Coord { x: 0, y: 0 } -> origin
Coord { x: 0, y: 5 } -> on y-axis
Coord { x: 5, y: 0 } -> on x-axis
Coord { x: 2, y: 3 } -> quadrant I
Coord { x: -2, y: 3 } -> quadrant II
Coord { x: -2, y: -3 } -> quadrant III
Coord { x: 2, y: -3 } -> quadrant IV

Exercise 3: Summarize a JSON-like Value

Difficulty: Hard

Objective: Match a recursive enum with data-carrying variants, including a guard that distinguishes an empty array.

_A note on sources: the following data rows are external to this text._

DFT results

Compound	Space group	Method	Remark	Result
AuAgCa<sub>2</sub>P<sub>2</sub>	C2/m	r2SCAN+D4	doubtful: it includes the strain energy of another functional's geometry	formation energy per atom -0.91 eV per atom
BeZnPb2As4	I-4	r2SCAN	-	density of states N(E) averaged over approximately E<sub>F</sub> ± 0.4 eV 0.072 states/eV per atom; maximum phonon frequency at Γ (simulation cell) 495.6 cm-1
DFT results

Q: What does PET-OMat-S (machine-learned potential) give for the tantalum niobium carbide Ta3NbC5 (No. 8)?
A: The formation energy is -0.2 eV per atom.

Task: estimate the HSE06 result for Sc2SbS (No. 160) (remark: doubtful: it includes the strain energy of another functional's geometry).
Answer: formation energy -1.5 eV per atom

Task: estimate the GGA-PBEsol result for Nb3W3Ga2 (R32).
Answer: formation energy -0.1 eV per atom

Q: What does r²SCAN give for intermetallic TaPd2Au6 (No. 12)?
A: The formation energy is -0.1 eV per atom.

Q: What does HSE06 give for La2Ru5Si4 (Fmmm)?
A: The formation energy is -1.0 eV per atom.

Task: estimate the MACE-MPA-0 (machine-learned potential) result for intermetallic MgZrZn2 (No. 123).
Answer: formation energy -0.2 eV per atom

Task: estimate the GGA-PBEsol result for the magnesium mercury sulfide MgHg2S3 (No. 8).
Answer: formation energy -0.6 eV per atom

Task: estimate the OFR2 result for intermetallic HfMn2 (No. 194) (remark: doubtful: it includes the strain energy of another functional's geometry).
Answer: formation energy -0.3 eV per atom
As measured, it has a formation enthalpy of -60.9 kJ/mol (powder, high-temperature direct synthesis calorimetry).

Q: What does HSE06 give for Zr2TiSiO8 (Pm)?
A: The formation energy is -3.1 eV per atom.

Task: estimate the r²SCAN+rVV10 result for the platinum tantalum niobium telluride PtTaNbTe6 (No. 8).
Answer: formation energy -0.4 eV per atom

Q: What does r²SCAN give for intermetallic PtZnIn (No. 216)?
A: The formation energy is -0.5 eV per atom.

Q: What does r²SCAN give for Cs2CdGeS3O (No. 1)?
A: The formation energy is -1.2 eV per atom.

First-principles data

compound & symmetry & functional & remark & bulk modulus [GPa] & measured \\
\hline
VZr2Hf2N5 & C2/m, monoclinic & PET-OMat-S (machine-learned potential) & - & 239 & - \\
ZnCo4 & I4/m, tetragonal & MACE-MPA-0 (machine-learned potential) & - & 171 & - \\
Ti4TaAl5 & P4/mmm & SevenNet-l3i5 (machine-learned potential) & - & 119 & - \\
Rh2SrSiAs & I4mm, tetragonal & PBEsol & - & 98 & - \\
Al6NiTi & C2/m, monoclinic & PET-OMat-S (machine-learned potential) & - & 104 & - \\
RuCu3Ni2Pt2 & I4mm, tetragonal & MACE-MPA-0 (machine-learned potential) & - & 189 & - \\
Ag3La5 & P4/mmm, tetragonal & PBEsol & - & 37 & - \\
chalcopyrite InAgS2 & I-42d, tetragonal & BEEF-vdW & - & 47 & bulk modulus 54.1 GPa (chalcopyrite) \\
Sn2Pt2MnLi & P-4m2, tetragonal & PBEsol & - & 102 & - \\
Co2Fe4Mn & R3m, rhombohedral & SevenNet-0 (machine-learned potential) & - & 113 & - \\
Ni2Cu2Pd4Mn & Imm2, orthorhombic & MACE-MPA-0 (machine-learned potential) & - & 155 & - \\
Ag2MgSiTe4 & I-42m, tetragonal & PBEsol & - & 47 & - \\
AlLaS3 & R-3c, rhombohedral & PBEsol & doubtful: the cell is unstable against strain in DFT & 88 & - \\
Pt7CuAg6 & Amm2, orthorhombic & EAM (force field) & - & 150 & - \\
LiBaBiCl6 & P312 & r2SCAN & - & 25 & - \\
AlGa4Pd & I4/mcm, tetragonal & HSE06 & - & 90 & - \\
Simulation summary

crystal & space group & system & method & remark & atomic volume [Å^3/atom] & observed \\
\hline
ordered ZnS0.5Se0.5 & P3m1 & uniaxially strained by +3% along [11-20] & PBEsol & - & 21.0 & - \\
alpha-aluminum & - & - & PBE+D3(BJ) & - & 15.6 & volume 16.60 Å³/atom (diffraction) \\
Sn2GeSi & P-4m2 & +0.5% uniaxial strain along [110] & GFN1-xTB (tight binding) & - & 28.0 & - \\
TaVCo intermetallic & Amm2 & - & PBE & - & 13.8 & - \\
BaNi2GeAs & C2/m & C2/m order with 56% unlike pairs & PET-OMat-S (machine-learned potential) & - & 20.4 & - \\
Al4CuNbRuTi & P-4m2 & uniaxially strained by +1.5% along [100] & PBE & - & 15.3 & - \\
BGaN2 & P3m1 & (0001) in-plane biaxial strain of +0.8% & MACE-MPA-0 (machine-learned potential) & - & 8.7 & - \\
Zr4WSi5 & R-3m & - & PBEsol & - & 18.3 & - \\
epsilon-Cu3Sn & Pmmn & - & SevenNet-l3i5 (machine-learned potential) & - & 14.4 & volume 14.05 Å³/atom (diffraction) \\
ferroelectric orthorhombic hafnia & - & (001) in-plane biaxial strain of -1.5% & LDA & - & 10.4 & unstrained HfO2 (P21/c): volume 11.53 Å³/atom (diffraction) \\
GaFeO3 & R32 & - & CHGNet 0.3.0 (machine-learned potential) & not the ground state & 10.3 & - \\
cobalt ferrite (CoFe2O4) & Fd-3m & (001) in-plane biaxial strain of +0.5% & LAK & doubtful: the cell isn't fully relaxed & 11.0 & - \\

Instructions: Given the Json enum, implement summarize so that Null -> "null", Bool(b) -> "bool(true)"/"bool(false)", Number(n) -> "number(3.5)", Text(s) -> "text(N chars)" using the string’s length, an empty Array -> "empty array", and a non-empty Array -> "array of N". Match the values by reference.

#[derive(Debug)]
enum Json {
    Null,
    Bool(bool),
    Number(f64),
    Text(String),
    Array(Vec<Json>),
}

fn summarize(value: &Json) -> String {
    // TODO
    /* ??? */
}

fn main() {
    let doc = Json::Array(vec![
        Json::Null,
        Json::Bool(true),
        Json::Number(3.5),
        Json::Text("hi".into()),
        Json::Array(vec![]),
    ]);
    if let Json::Array(items) = &doc {
        for item in items {
            println!("{}", summarize(item));
        }
    }
    println!("top: {}", summarize(&doc));
}

Solution

#[derive(Debug)]
enum Json {
    Null,
    Bool(bool),
    Number(f64),
    Text(String),
    Array(Vec<Json>),
}

fn summarize(value: &Json) -> String {
    match value {
        Json::Null => "null".to_string(),
        Json::Bool(b) => format!("bool({b})"),
        Json::Number(n) => format!("number({n})"),
        Json::Text(s) => format!("text({} chars)", s.len()),
        // A guard distinguishes the empty case before the general one.
        Json::Array(items) if items.is_empty() => "empty array".to_string(),
        Json::Array(items) => format!("array of {}", items.len()),
    }
}

fn main() {
    let doc = Json::Array(vec![
        Json::Null,
        Json::Bool(true),
        Json::Number(3.5),
        Json::Text("hi".into()),
        Json::Array(vec![]),
    ]);
    if let Json::Array(items) = &doc {
        for item in items {
            println!("{}", summarize(item));
        }
    }
    println!("top: {}", summarize(&doc));
}

Output:

null
bool(true)
number(3.5)
text(2 chars)
empty array
top: array of 5

Tip: The ordering of the two Json::Array arms matters: the guarded is_empty() arm must come first, because the unguarded Json::Array(items) arm would otherwise match every array and make the empty case unreachable.